The kingdom’s pension system is dominated by three government-run funds: the Caisse Marocaine des Retraites (CMR), which provides coverage for full-time government employees; the Regime Collectif d’Allocation de Retraite; which covers government workers not covered by the CMR; and the Caisse Nationale de Sécurité Sociale, which covers private sector employees. There is a fourth fund, the Caisse Interprofessionelle Marocaine de Retraite, which is independent from the government and provides optional complementary pension coverage to private sector workers. Large numbers of Moroccan workers, such as many self-employed professionals and people working in the informal sector, currently lack any sort of pension coverage.
The government has been working in recent years on reform of the system for public sector workers covered by the CMR, which it says is unsustainable in its current form. The IMF also described the need to reform the system as “urgent” in its 2015 Article IV consultation for the country. Due to factors such as longer life expectancy and the fact that more government employees now retire every year than enter into public employment, the government predicts that the CMR will run a deficit of around Dh6bn (€550.1m) in 2016. Speaking to parliament in late 2015, Abdelilah Benkirane, Morocco’s head of government, said that without reform the state would have to double its CMR contributions by 2019 to enable it to continue to meet its liabilities beyond 2022.
The changes will see the retirement age for CMR beneficiaries rise from 60 to 63 by 2022, as well as a gradual increase in contributions to the fund by workers and government from 10% of workers’ salaries to 14%. Annual pension payments will also effectively be reduced to 2% of an employee’s salary for each year worked, based on their average salary during their last eight years of employment, from 2.5% of final salary currently – though the minimum pension will be raised from Dh1000 (€91.69) per month previously to Dh1500 (€138), applicable after at least 10 years of employment, which is up from five previously.

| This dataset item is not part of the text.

With DFT (LDA), we obtain for InCo<sub>7</sub> (Fm-3m, no. 225) a magnetic moment of 1.20 μB per atom. With DFT-r2SCAN, we obtain for ErIrSi3 (I4mm) (+1.6% uniaxial strain along [001], other dimensions held) a magnetic moment of 0.52 μB per atom. With optB86b-vdW+U+SOC, we obtain for A-gadolinium oxide a magnetic moment of 2.78 μB per atom. With rMS-RPBEl, we obtain for MnGeSb<sub>2</sub>O<sub>8</sub> (Cmmm, no. 65) (remark: not the ground state) a magnetic moment of 0.40 μB per atom. Calculations on cubic double perovskite NbCrSr<sub>2</sub>O<sub>6</sub> (spins antiparallel between neighbouring (001) planes) with DFT-HSE06 yield a magnetic moment of 0.00 μB per atom. With DFT-HSE06, we obtain for BiMn<sub>2</sub>Na<sub>3</sub>O<sub>6</sub> (C2, no. 5) (+2.25% biaxial (001) strain at constant perpendicular cell length) a magnetic moment of 0.00 μB per atom. Calculations on PtFe<sub>4</sub>Hf (F-43m, no. 216) (noncollinear tetrahedral spin configuration) with DFT (LDA) yield a magnetic moment of 0.00 μB per atom. With HLE16, we obtain for RuLa<sub>2</sub>LiO<sub>6</sub> (C2/m, no. 12) ((001) in-plane biaxial strain of -1.2%) a magnetic moment of 0.30 μB per atom.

Trades unions have opposed the plans and held a number of strikes and protests against these changes. Opposition parties and union representatives also held up the passage of the legislation through a parliamentary committee in the Chamber of Councillors (the upper house of parliament) for several months. However, the chamber finally approved the legislation at the end of June 2016. One month later in July the legislation was approved by the Chamber of Representatives (lower house). However, there is still some debate over the law and unions have vowed to take action to try to prevent the changes.
Other changes to the pensions system are also afoot, with new insurance sector regulator the Social Security Regulatory Authority having taken on a new function not exercised by its predecessor, the Insurance and Social Security Directorate, namely the oversight of public pension funds by, for example, verifying their actuarial calculations and examining their long-term sustainability. The law that created the new body also allows for the creation of private pension funds, which the body will also regulate. However, Bachir Baddou, director-general of industry representative body the Moroccan Federation of Insurance and Reinsurance Companies, told OBG that reform of the pension system would likely have a limited overall impact on the insurance market.